Luxon, pictured, caused confusion after telling the AM Show on November 16 that if National was elected into power at next year’s general election it would retain the clean car discount – a policy it has vociferously opposed.

The party later clarified that he had misspoken and was actually talking about the clean car standard, which will come into force from January 1.

It still represents a shift in its stance on the government’s clean car programme as up until now National has spoken out against the standard and voted against it earlier this year.

Questions remain over the extent of the change in National’s approach because the party has floated that it supports emissions standards of some kind but opposes the clean car standard.

Luxon told the AM Show: “We’ve got a government that is taxing people with utes and there is no alternative and subsidising wealthy Tesla drivers by giving them subsidies.

“We think there’d be a different way to do it. We’d keep the clean car discount to make sure we’ve got low-emissions cars coming in.”

A spokesman for Luxon said the leader was actually supporting the clean car standard, which will progressively increase the emissions standards of vehicles being brought into the country.

National’s transport spokesman Simeon Brown said during a Parliamentary debate on the standard this year that standards of some kind could be worked out with industry.

Labour was quick to pounce on the apparent policy reversal by Luxon, with Michael Wood, Minister of Transport, putting out a press release on November 16.

“This U-turn is great news for New Zealanders.
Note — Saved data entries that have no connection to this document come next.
| formula | space group | system | theory | V/N [A^3/atom] | experiment |
|---|---|---|---|---|---|
| YCoSi2 | R-3m | - | r²SCAN | 16.1 | - |
| TiTl2 | P-3m1 | - | optB86b-vdW | 23.1 | - |
| TaW2N5 | Cmcm | - | r²SCAN | 12.3 | - |
| Sr3CrF8 | Pmmm | - | r2SCAN+U | 15.0 | - |
| Mg2ZnO3 | P-3m1 | - | r²SCAN | 9.4 | - |
| NiGa2ZrN4 | Cm | - | r²SCAN | 11.6 | - |
| Mn5Rh4Pt | R-3m | - | r²SCAN | 14.2 | - |
| SiSe | R-3m | - | r2SCAN+rVV10 | 21.0 | - |
| LaLu2N3 | P63/mmc | - | r²SCAN | 14.7 | - |
| KVMoO6 | Cm | - | r2SCAN+rVV10 | 13.6 | - |
| AgScIr2O6 | C2/m | - | r²SCAN | 11.8 | - |
| Fe4Os | I4/mmm | - | r²SCAN | 12.2 | - |
| VSi2 | Cmcm | - | r²SCAN | 12.9 | VSi2 (P6422): volume = 12.82 Å³/atom (diffraction) |
| CoZr3S6 | Pc | - | r²SCAN | 20.6 | - |
| ScAl3B4O12 | C2 | - | r²SCAN | 7.8 | - |
| La2TiWS6 | P21 | - | r2SCAN+rVV10 | 20.5 | - |
| Cr4Si3 | R-3 | - | r²SCAN | 12.3 | - |
| AlVO4 | Cmcm | spin-unpolarized | r²SCAN | 10.8 | - |
| Co6Al19 | C2/m | - | r²SCAN | 14.2 | - |
| MgGeP2 | Pna21 | - | HSE | 22.1 | - |
| Mn4Pt2Zn2C | P4/mmm | - | r²SCAN | 13.8 | - |
| ScAsS | Pnma | - | r²SCAN | 19.7 | - |
| Fe2IrPd | R-3m | - | r²SCAN | 13.5 | - |
| SnVF4 | P21/c | - | r2SCAN+U+rVV10 | 14.4 | - |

Calculated properties

compound  case  theory  remark  result
gaseous AlCl(NiPr2)⁻  singlet, anion of: chloro(diisopropylamido)aluminium  ωB97X-D3(BJ)  -  Al-Cl distance 2.318 Å; Al-N distance 1.874 Å; Cl-Al-N angle 103 degrees
WCl6 on Ru(0001) bearing a (2×2) quarter layer of O at hcp sites  coverage 0.99 per nm², reacted: split into WCl4 (on O and Ru) and 2 × Cl (on Ru), 2 W-Cl bonds opened  r2SCAN+rVV10  -  shortest bond from adsorbate W to surface Ru 2.53 Å; shortest bond from adsorbate Cl to surface Ru 2.41 Å; shortest bond from adsorbate W to surface O 1.75 Å
N2O adsorbate on a clean TiSi2(001) substrate (C54 phase)  non-dissociative adsorption, θ = 0.64 nm⁻²  r2SCAN+rVV10  the thin slab distorts; the surface is metastable, as it has a lower form; at best metastable, as a reacted form is lower in r2SCAN+rVV10  net Bader charge on the adsorbate -2.56 e; work function change on adsorption 0.30 eV
amorphous In-Ga oxide (In:Ga = 3:1)  In atom (neighbours O at 2.08, 2.18, 2.18 and 2.19 Å; H at 1.92 Å; nearest metal In at 3.09 Å; 1.92 Å from the defect) at an O vacancy holding one H (charge +1; as H on metal; the missing O was bonded to 3 In and 1 Ga; nearest metals In at 2.1 Å, In at 2.4 Å, In at 2.5 Å, Ga at 3.2 Å and Ga at 3.4 Å)  DFT (r2SCAN)  not checked against measurements; a learned potential made the glass; includes a lasting rearrangement of the glass; without the cell's charged background, about 0.2 eV higher per unit of positive charge; with the core hole its sign may differ  initial-state In 1s binding-energy shift (relative to its element's mean in the defect-free film) 0.48 eV; initial-state In 1s binding-energy shift (relative to the same atom without the defect) -0.12 eV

First-principles data

Task: estimate the PBE+D3(BJ) result for Ga on the Sn site (site 2 of 2) in zirconium titanium tin sulfide ZrTiSn₂S₈ in P3m1, trigonal (substituted fraction x = 1/6) (remark: doubtful: the moment doesn't fit the electron count, so bands are partly filled on this k-mesh).
Answer: theoretical E_LUMO − E_HOMO 0.000 eV

Task: estimate the PET-OMat-S (machine-learned potential) result for rock-salt LiCl in Fm-3m.
Answer: E_f -2.0 eV atom⁻¹
Experiment gives it a formation enthalpy of -405 kJ/mol, or -2.1 eV/atom (298 K).

Task: estimate the PBE+D3(BJ) result for a two-dimensional crystal of GeCr₂SiTe₆ in R3, rhombohedral (3L).
Answer: magnetic moment per atom 0.6 μB/atom

Task: estimate the DFT (PBEsol) result for thortveitite-type Cd₂As₂O₇(1 1 0) surface (10.9 Å thick film).
Answer: theoretical band gap E_g 1.9 eV

Task: estimate the optB86b-vdW result for neutral antisite Ge on the Si sublattice in SnGe₄Si in P3m1, trigonal (24-atom supercell).
Answer: DOS near E_F (about ±0.4 eV) 0.079 states/eV per atom

Task: estimate the DFT-LDA result for a two-dimensional crystal of Hf₃ZrS₄Se₄ in Pm, monoclinic (layer number N = 1).
Answer: valence band maximum below the vacuum level 6.0 eV

Q: What does MACE-MPA-0 (machine-learned potential) give for a neutral missing Lu atom in lutetium aluminum oxide LuAl₃O₆ in R3, rhombohedral (40 atoms per supercell, pure elements as reference)?
A: The energy of formation is 11.4 eV.

Q: What does PBE0 give for BiSb₃STe₅ in Cm, monoclinic?
A: The theoretical band gap E_g is 0.8 eV.

Q: What does MACE-MPA-0 (machine-learned potential) give for a neutral missing Al atom (next to 8 Al and 4 Ti) in intermetallic TiTaAl₆ in P4/mmm, tetragonal (32 atoms per supercell, pure elements as reference)?
A: The energy of formation is 2.2 eV.

Task: estimate the PET-OMAD-S (machine-learned potential) result for Ti3C2N in Immm.
Answer: bulk modulus 259 GPa

Q: What does DFT (PBEsol) give for face-centered cubic Zr(1 1 1) surface (12.9 Å thick film)?
A: The DOS near E_F (about ±0.2 eV) is 1.401 states/eV per atom.

Task: estimate the DFT (PBE) result for Ga₅As₂Sb₃(112̄0) surface in R3m, rhombohedral (6.4 Å thick film).
Answer: mean distance to the closest neighbouring atom 2.582 angstrom, z_max − z_min of the slab's atomic positions 4.976 angstrom and smallest interatomic separation 2.462 angstrom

Silicon at the hafnium position adjacent to scandium at the hafnium position in monoclinic HfO2 was studied in HSE06 hybrid DFT (remark: some electrons of Sc_Hf–Si_Hf(-3) may be the host's own; some electrons of Si_Hf(-2) may be the host's own), where its binding energy ((Sc_Hf–Si_Hf) (q = -3) from Sc_Hf (q = -1) + Si_Hf (q = -2), isolated defects minus complex) equals -0.16 eV.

According to PET-MAD-S 1.6 (machine-learned potential), Fr2HgF2Cl2 (I4/mmm) has a polycrystalline shear modulus in the Voigt-Reuss-Hill approximation of 17.70 GPa, an E_VRH of 44.44 GPa, a C11 of 41.09 GPa, a C12 of 27.04 GPa, a C13 of 17.28 GPa and a C33 of 69.79 GPa.

At the DFT (r2SCAN) level, the (111) facet of cubic Ra2Sn (Fm-3m) (19.6 Å thin film) shows an ionization potential (IP) of 2.04 eV.

At the DFT-PBEsol level, the point defect V_Cs^{0} (8-fold site) in triclinic Cs3CuF6 (P-1) (30-site supercell, all Δμ = 0 relative to the elemental phases) shows a defect formation energy of 4.79 eV.

At the hybrid DFT (HSE06) level, the point defect V_F^{0} (site 3 of 4) in monoclinic TlInTiF6 (Cm) (cell size N_atoms = 36) shows a calculated max. energy gap near E_F of 2.219 eV, a calculated ε(lowest unoccupied) − ε(highest occupied) of 0.843 eV, a total spin moment m_s of the cell of 1 μ_B and a maximum local spin moment of 0.715 μ_B.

Within r²SCAN, SiO₂ (silica) [I4̄2d, tetragonal] is found to have an energy above the hull (EAH) of 6 meV per atom, a cohesion energy of 6.47 eV/atom and a crystallographic density D_x of 2.23 g/cm^3. When SiO2 (amorphous, silica glass) is measured, the cohesive energy is 6.42 eV per atom (mean atomisation enthalpy). When SiO2 (phase not stated) is measured, the density is 2.65 g/cm³ (crystalline).
Within r²SCAN, Rh₆Ti₂B [Fm3̄m, cubic] is found to have a phonon free energy F_ph(50 K) of 42 meV per atom, a phonon free energy F_ph(100 K) of 40 meV per atom, a phonon free energy F_ph(200 K) of 25 meV per atom, a phonon free energy F_ph(298 K) of 1 meV per atom, a phonon free energy F_ph(600 K) of -116 meV per atom and a phonon free energy F_ph(1000 K) of -328 meV per atom.
Within r²SCAN, CrSiAsO [Pmc2₁, orthorhombic] (T/K = 600) is found to have a 50% thermal conductivity accumulation frequency at 100 nm grain size of 68 1/cm and a 90% thermal conductivity accumulation frequency at 100 nm grain size of 199 1/cm.
SrAl₂Si₂O₈ (strontium aluminosilicate) [P3̄c1, trigonal] was studied in r²SCAN, where its phonon cut-off frequency ν_max equals 1270 1/cm, its centroid of the phonon DOS equals 493 1/cm, its θ_D (from mean phonon frequency) equals 945 K, its widest gap in the phonon density of states equals 100 1/cm, its ZPVE equals 91.6 meV per atom and its heat capacity per unit mass at constant volume and 298 K equals 0.640 kJ/(kg K).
| Crystal | Symmetry | Case | Functional | Remark | Enthalpy of formation [eV per atom] | experimental value |
|---|---|---|---|---|---|---|
| Pb4SSeTe2 | C2/m, monoclinic | - | GGA-PBEsol | - | -0.45 | - |
| ScTaO4 | Pc, monoclinic | - | r²SCAN | - | -3.46 | - |
| Ga5N2P2As | R3m, rhombohedral | - | r²SCAN | doubtful: it includes the strain energy of another functional's geometry | -0.25 | - |
| CuPt-ordered InGaSb2 | R3m | - | LDA | - | -0.10 | - |
| GeBi2Te4 | R3m | sheet, 1 layer | vdW-DF-C09 | doubtful: it includes the strain energy of another functional's geometry | -0.13 | - |
| LaCu2Sn2 | P4/nmm, tetragonal | - | GGA-PBE | - | -0.47 | - |
| ThFeB4 | Cmmm, orthorhombic | - | GGA-PBEsol | - | -0.58 | - |
| wurtzite ZnS | P63mc | - | PET-MAD-S 1.6 (machine-learned potential) | - | -1.02 | ZnS (phase not stated): formation enthalpy = -48.5 kcal/mol (298 K) |
| IrPtO4 | P-42_1m, tetragonal | - | GGA-PBE | - | -0.62 | - |
| Ge2Bi2Se5 | P-3m1, trigonal | - | rev-vdW-DF2 | - | -0.32 | - |
| Hf2ZrS5Te | Cm, monoclinic | - | PBE+D3(BJ) | - | -1.54 | - |
| clinosafflorite (CoAs2) | - | - | GGA-PBE | doubtful: it includes the strain energy of another functional's geometry | -0.31 | formation enthalpy = -92.1 kJ/mol |
| Sc3InAlN5 | Cm, monoclinic | - | PET-MAD-S 1.6+D3(BJ) (machine-learned potential) | - | -1.62 | - |
| L12 AgAu3 | Pm-3m | - | GGA-PBE | - | -0.05 | - |
| InAl3N2AsP | Pm, monoclinic | - | GGA-PBE | - | -0.46 | - |
| SnSi2Ge3 | P3m1, trigonal | - | LDA | doubtful: it includes the strain energy of another functional's geometry | 0.08 | - |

We all know what sitting on our hands on this issue will do – and it’s catastrophic,” Wood says.

He went on to defend the feebate scheme, saying it had helped people buy clean vehicles, most of which were not Teslas.

“Across the programme we’ve supported Kiwis to purchase around 38,200 Daihatsus, Fords, Hondas, Hyundais, Mazdas, Mitsubishis, Nissans, Subarus, Suzukis, Toyotas, and Kias, paying out over $113 million on these vehicles,” Wood adds.

Discount ‘needs to go’

Act has maintained its criticism of the feebate scheme, which was launched in April this year.

Simon Court, the party’s spokesman for transport and climate change, says the clean car discount “needs to go” and Act will keep campaigning “to get rid of it”.

“The reality is the clean car discount has always been virtue-signalling nonsense from a government that hates petrol-powered cars and is out of touch with the practicalities of many Kiwis’ day-to-day lives.”

Court emphasises that the Imported Motor Vehicle Industry Association has said the policy is “contributing to unfair market conditions, increased costs to consumers and industry, decreasing public trust in parallel imports and decreased efficacy of the programme”. 

He adds the Motor Industry Association estimates it will increase the price of light vehicles by 15-20 per cent.

“Instead of taxing tradies to subsidise EVs, we would give every household a carbon-tax refund from the emissions trading scheme of around $750 every year to use as they see fit,” says Court.